The Quicksand.
Let's be honest: if they had been Italian and opted for such a name, we would have hunted them down with dogs.
But they are Americans and so the moniker, since we don't understand a thing, ends up being cool regardless, a bit like Auanagana Beibe Camon.
If they had been Italian and debuted (or even not: around here there isn't the habit of giving space to those who have something interesting to say, especially not in music) in 1993 with one of the simply most intelligent and beautiful albums of those combative years, we wouldn't even have noticed and they would have dissolved after three concerts in some damp and seedy dive.
But they are Americans and there, perhaps due to the high average per capita GDP, bands are not only debuting but also playing, supporting and releasing them at the speed of light. Then that they allow it with nonchalance to pigs and dogs of every race and species is a whole other story.
I think I'm digressing.
Let's get back to Quicksand.
After recording only two LPs at the beginning of the last decade of the last millennium, they suddenly went underground, losing their tracks, and diminishing the hopes over the years of seeing and hearing them play together again.
In late 2017, just 22 years from their last record cry, here they are together again. Who would have ever thought.
The meaning of such an album, considering the characteristics that compose it, might require a multi-dimensional analysis:
a band that in those years was born as a "reaction", perhaps even evolution of the previous hardcore matrix of the members who were part of it and that today essentially resume the discourse exactly where it stopped. Almost crystallized.
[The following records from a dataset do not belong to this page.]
Simulation summary

## BiTeCl (space group P6₃mc), r2SCAN+rVV10 optimized structure
QSGW with the vertex results
calculated band-gap energy: 2.12 eV
lab value: band gap = 0.77 eV (an absorption edge that doping may raise slightly, at 5 K, by infrared transmission, on thin flakes)

## orthorhombic CsPbBr₃
BEEF-vdW results
elastic stiffness coefficient c33: 19.4 GPa
elastic stiffness coefficient c44: 5.5 GPa
elastic stiffness coefficient c66: 6.3 GPa

## cubic SrTiO₃
r2SCANh results
bulk modulus B: 196 GPa
lab value: bulk modulus = 174.2 GPa (cubic perovskite, calculated from measured elastic constants)

## zinc blende AlN
PBE results
unit-cell edge length a: 4.403 Å
lab value: a = 4.38 Å (zincblende, metastable polytype)

## rock-salt BaTe (space group Fm-3m)
PBE results
unit-cell edge length a: 7.065 Å
lab value: a = 6.99 Å (rock-salt, 298 K)

## NaAsSe₂ (space group Pbca)
PBE results
formation energy per atom: -0.55 eV per atom

## Fe2Mo3O8 (space group P63mc)
r2SCAN+D4 results
mean atomic volume: 10.9 Å3/atom
lab value: volume = 11.20 Å³/atom (diffraction)

## LaVI₅O₁₆ (space group P2₁/c)
B3LYP results
magnetic moment per atom: 0.04 μ_B/atom

## orthorhombic Bi₂S₃
LAK results
remark: from a calculation that gave no moduli
elastic stiffness coefficient c11: 26.1 GPa
elastic stiffness coefficient c12: 14.2 GPa
elastic stiffness coefficient c13: 13.6 GPa
elastic stiffness coefficient c33: 43.2 GPa
elastic stiffness coefficient c44: 26.3 GPa
elastic stiffness coefficient c66: -1.8 GPa

## GdAl2 (space group Fd-3m)
PBE0 results
rigidity modulus μ of the isotropic aggregate: 67.9 GPa
polycrystalline elastic modulus E: 160 GPa
isotropic transverse contraction ratio: 0.177
elastic stiffness coefficient c11: 183 GPa
elastic stiffness coefficient c12: 32.3 GPa
elastic stiffness coefficient c13: 32.3 GPa
lab value: C11 = 161 GPa, C12 = 34.92 GPa (4 K, measured elastic constants)

## CuSO₄ (space group Pnma)
PBE+D3 results
calculated lowest direct bandgap: 0.58 eV

## monazite EuPO₄
r2SCAN+rVV10 results
cohesive energy per atom: 5.93 eV per atom

## A-type Pr2O3 (space group P-3m1)
HSEsol results
remark: 4f levels left out
calculated lowest direct bandgap: 5.45 eV

## alpha-Li₃BO₃
HSE06+D3 results
formation energy per atom: -2.42 eV per atom

## L12 LuPt3 (space group Pm-3m)
vdW-DF2 results
mean atomic volume: 18.8 Å3/atom
lab value: volume = 16.33 Å³/atom (diffraction)

## otavite (CdCO₃)
PET-MAD (a learned potential that was trained on r2SCAN), at its own relaxed structure and not DFT's results
mean atomic volume: 11.5 Å3/atom
lab value: volume = 11.39 Å³/atom (diffraction)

I don't know whether it's a lack of ability to imagine beyond or a precise desire to retrace the same steps, but the fact is that the album is really quite successful.
It's not unlikely I say so since "Slip" was qualitatively really a watershed and having had the chance to appreciate it live, I can't imagine a different sound from them.
Maybe to a teenager who today also looks with curiosity at today's musical world, necessarily living in their times, such work will presumably say little or nothing: musical vintage or a little more.
I fear I'm digressing again.
So let's delve into the interiors of this "Interiors", expelled last November from Mr. Brett Gurewitz's Epitaph: the opening track, "Illuminant", immediately enlightens us on how full and clear the overall sound will be: the rhythmic intersections of bass and drums are precise, surgical, undulating, and tumultuous; Tom Capone's guitar is a silent, undercover probe that when it rises screams pain throughout the album.
And then there's Walter Schreifels’ singing: polite, suffered, empathetic. I would dare to say perfect for the context.
In the lot, there's some (moderately) more agitated track than the others: "Under The Screw" and "Sick Mind" are the "noisiest" peaks of an album that has that indefinite flavor which I personally love and which I would define overall as "robustly reflective", whatever that may mean.
Often you almost have the sensation that they go nowhere and instead, listening carefully, they simply tell us that they are here and now.
And it is, ultimately, the only thing that matters.